You should use the same database unless you have a current need to place them in separate databases - HOWEVER where possible you should architect your system so that you could move the data into a separate database should the need arise.
In practise this means that you should keep SQL procedures working the smallest amount of data possible - i.e. Don't have multi-step stored procs which do lots of separate actions. Have separate usps and call each from code.
Reasons to use separate databases:
1) Unrelated data - Group data that is interrelated - andonce databases get beyond a certain complexity, look to separate out blocks of related data into separate databases in order to simplify.
2) Data that is of either higher importance (e.g. Personal Details) should be separated to allow for greater security measures: e.g. screening this data from developers
3) or lower importance (e.g. Logging Info) - this probably does not need backing up - and if it's particularly volumous, you probably don't want it increasing the time taken to back up the main site database.
4) Used by applications living on different servers at different locations. Quite obviously you want to site data as close as possible to the consuming application.
Without really knowing the size and scale of your system, difficult to give full opinion, if it's just your own site, one db may work for now - if it's commercial then i'd have 4 dbs from the word go: Membership details, Forum, Bug Tracker and MainSite related stuff.
Thus in code you would have a Membership manager which only talks to the Membership db, A BugManager, A ForumManager and anything else will only talk to the MainSite db. I can't think of any reason you'd need any of these databases talking to each other.
Just my inclination: although the three apps might not share much (not yet, anyway: but what happens when a forum post wants to reference a bug report?), they all belong to the same "system," so to speak.
I would definitely put all of the tables in just one database.
In my opinion , it is better to split the database for increased flexibility, security, efficiency, and scalability.
In future if there is any addition of requirement (you never know) which is common to all the three applications , it might be a little difficult to maintain.
For example: User login /audit trace for your 3 applications.
It may sound like I'm wandering a bit, but have you taken into account another possibility, that is separating all the authentication/membership functionality into an application itself?
From your description it seems you may add another application in the future. It would start to look like a network of sites, much like 37signals web apps, Google web apps or MSN web apps.
And thus, you may go for a kind of Single-Sign-On / Connect service. This one single application may offer authentication methods via web-services or any other mechanisms, it will have its own DB for you to tweak, modify, backup and move without affecting the other apps. I myself have found this situation many times and thus I love how easy is to share your Google or Facebook login among applications.
Perhaps I'm seeing it from a little higher perspective than yours, sorry if it's the case. If this is not an option, you may keep 4 databases: 1 for each application and 1 for the membership provider, which has its own connectionstring most of the time.
Of course it depends on the size of your applications' footprint on DB-level. 10 tables per app is OK, 150 tables per app would make the DB a little ugly to us, that being a personal preference.
Good luck with whatever option you choose.
The membership framework allows for partitioning across multiple applications, so you probably should have the following configuration:
Membership Database
Application 1 Database
Application 2 Database
Application 3 Database
Then, in each of the application databases, create synonyms that point to the membership database's tables for when you need to write your own queries that access both application data and membership data. Synonyms are easy to maintain and allow you change where the database is without changing any dependencies on those tables as the synonym names don't change.
Your application configuration in Web.config will determine how the data is partitioned in the membership database as you specify an ApplicationName that should be different for each app.

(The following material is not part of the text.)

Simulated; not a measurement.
{"material": "Fm-3m LaH₂(110) on Ia-3 In₂O₃(110)", "family": "metals on semiconductors and insulators", "design": {"substrate": "In2O3", "film": "LaH2", "fit": 1}, "method": "Our DFT code. r²SCAN+rVV10 with PAW at 480 eV and a dipole correction, on two stoichiometric slabs that meet at one interface, in vacuum. A metal's slab is about 12 Å thick, and another's about 18 to 22 Å, or less in the densest crystals. The learned potential PET-MAD, with D3, thins the strained film, relaxes each slab's far face, and searches the placings of a few stored endings. It moves a magnetic metal, and some other magnets, only as a whole, and those thin as a usual metal does. For up to three pairs of endings, DFT then relaxes up to 6 Å on each side of the interface, with the rest of the film rigid, and the same atoms of each slab alone. The values are those of the pair with the highest work of separation less the cost of its two cuts, which is the potential's less what the bare slabs gain in DFT. Band edges are the unstrained bulk crystals' in HSE06, plus spin–orbit shifts from r²SCAN in VASP where an element is as heavy as Cu (in a magnet, only with Se, Br, Te or I). They are lined up by the atoms' potentials in each slab's middle, and followed to the interface along any field there. Where a metal's carriers enter r²SCAN's own bands, they are read just behind the relaxed atoms. The crystals were relaxed once beforehand in VASP's r²SCAN+rVV10, and PET-MAD ranked their faces.", "check_against_measurements": {"summary": "The barriers were compared with published measurements on 249 pairs, whatever face was measured and with a pair's two barriers related by its measured gap, and were 0.45 eV off for electrons and 0.53 for holes (root mean square), with the largest misses on wide gaps. Their differences between two substrates under one metal beat predicting none, though for electrons only narrowly without the gaps of over 5 eV, but those between two metals on one substrate didn't: they were 0.44 eV off against 0.38, though 70% of those measured at 0.2 eV or more had the right sign. The works were compared with those of 62 pairs, mostly from liquid drops on ceramics or glass and then raised by 28% (the median by which the solid metals' calculated surface energies exceed their liquids' measured surface tensions), and were 0.76 J/m² too high on average, most of all on nitrides, SiC and diamond, and their differences were worse than predicting none (1.04 against 0.54 J/m²). The dipole is unchecked. Where two metals' barriers were calculated to differ by 0.65 eV or more, the measured difference was typically a third of that, so a ranking of metals is the calculation's, and may not hold in real contacts. The 25 electron barriers that were calculated at 0.6 eV or less, with 1.5 eV or more for holes, were 0.5 eV too low on average. About a fifth of the library was added after this comparison: most of its magnets, ordered alloys and semimetals, every crystal of over 24 atoms, and those with Pr, Nd or a noble gas. Eleven electron barriers with those metals, seven of them Cr's, were then 0.77 eV off, or 0.43 without Cr on BN, which was 2.2 eV too low. Three more were stopped unfinished.", "properties": {"electron barrier": {"bar": "missed, with an error in a change of substrate of 0.63 eV, against a bar of 0.40 and 1.31 for predicting no change", "least_change_taken_as_resolved": "0.65 eV"}, "hole barrier": {"bar": "missed, with an error in a change of substrate of 0.80 eV, against a bar of 0.40 and 1.71 for predicting no change", "least_change_taken_as_resolved": "0.8 eV"}}, "failed": {"a barrier's change between two metals on one substrate": "an error of 0.44 eV, against a bar of 0.40 and 0.38 for predicting no change", "work of separation": "an error in a change of 1.04 J/m², against a bar of 0.45 and 0.54 for predicting no change"}}, "known_limit": "Against measurements of liquid metals on crystals with a gap, this method's works of separation did worse than predicting no change. They are those of ideal, clean faces, and can be many times the measured ones, above all on diamond, SiC and nitrides.", "no_result": "In the learned potential PET-MAD the two crystals' atoms mix at once, so the search found no abrupt interface.", "run_times": ["r²SCAN+rVV10 potentials and edges of a bulk crystal in our DFT code (40 atoms): 42 s on 16 vCPUs (Intel Xeon).", "HSE06 band edges of a bulk crystal in our DFT code (40 atoms): 15 s on 60 vCPUs (AMD EPYC)."]}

Rearchitecture ASP.NET app by replacing SQL Server with NoSQL

We have an ASP.NET app with SQL Server & it is a photo & video sharing site.
Details of photos and videos are stored in tables & the files are in the file system.
Database has 75 tables and 225 stored procedures. The app will be ready for production deployment within next 6 months.
Due to longer time growth concerns, we decided to switch to NoSQL (MongoDB) database.
We have few questions regarding the best way to approach this:
Is it better to deploy the app with SQL Server backend and migrate to NoSQL later?
OR re-architecture now and rewrite/recreate database, tables, procedures and data layer
How difficult will it be re-architecture/recode with MongoDB? Any tools or BKMs?
EDIT:
Our app is Youtube+Flickr type site where user will share photos and videos with lots of comments, tags and ratings (photo\video & comments).
Is NoSQL a better database to move to? Reason for moving: cost + read query speed
Please help me with you valuable advise.
Thank you very much.
Change is always exponentially more expensive the later it is introduced to a project. This is a core principle of software engineering. You should do this now.
That said, I question your long-term vision. Relational databases, used properly, have a lot of performance in them.
This question raises more questions than answers.
Have you benchmarked your current implementation in terms of requests/responses?
Why MongoDB out of all possible NoSQL databases? (Don't get me wrong, I love Mongo, but love and hype should not weigh in technology choices)
Are you certain you will get the large userbase you're expecting? Why are you so certain?
Using stored procs seems to tip off that you aren't using an ORM? Why not?
Generally, I'm against these types of re-architectures. Firstly, you need to get your whole team acclimated to how Mongo affects development. Secondly, your ops team needs to get acclimated to how to deploy and maintain a Mongo installation. More likely than not, this will prevent you from launching in a timeline you want to launch.
I'd say that you should probably launch as is, fix the ORM part if you aren't using one, benchmark your app, benchmark a prototype of your app backed by Mongo and if the performance advantages are so big that it warrants the pain of re-architecture do it.
To your latter question, there aren't any tools right now, as far as I can tell, that'll automate or semi-automate the database import/export from SQL Server to Mongo. There are barely tools to do that for MySQL.
I've done such a migration a few month ago, during the early developement stage of a website in ASP.NET. It was a hard decision, but I could concentrate on that migration. The reason why I did this migration was the ORM that I couldn't trust anymore and some very slow queries that I had no idea how to optimize.
During coding phase, what I figured out was : I was spending a lot of time with the data model in SQL Server (using Entity) and all the plumbery code.
Now, no more store procedures (C# and Linq code instead), no more 2 layers to maintain (the code is the model).
My small experience says : The earlier the better but don't get me wrong, before migrating you really have to think in Document rather than in RDBMS. This means you may have to partially change the businness DataModel to correctly utilize MongoDB features, otherwise you could get bad performances and Mongo DB is useless for bad models.
Another point is the admin stuff. You'll have to quickly learn Mongo DB admin to be up to speed. And even if the tools are good, they completely differ from SQL Server tools.
In conclusion, If you're convinced MongoDB is your future data store and search database,
(and it was in my case), read documentation, take time to do some Proof Of Concept. Then you can think Document and load test you new model.
Your core question appears to be whether to make the switch to MongoDB now, or deploy on SQL and go to MongoDB in a future release.
You do not appear to be using an ORM (e.g. NHibernate, Entity Framework.) Setting other concerns aside, if you're convinced that you want to go to NoSQL, then I would do it now rather than later. Unless you integrate a Provider model for your data access, changing the underlying data access strategy after it is already established would be difficult.
I agree. Switching now is better, if only to avoid the data migration headache switching post-deployment will require.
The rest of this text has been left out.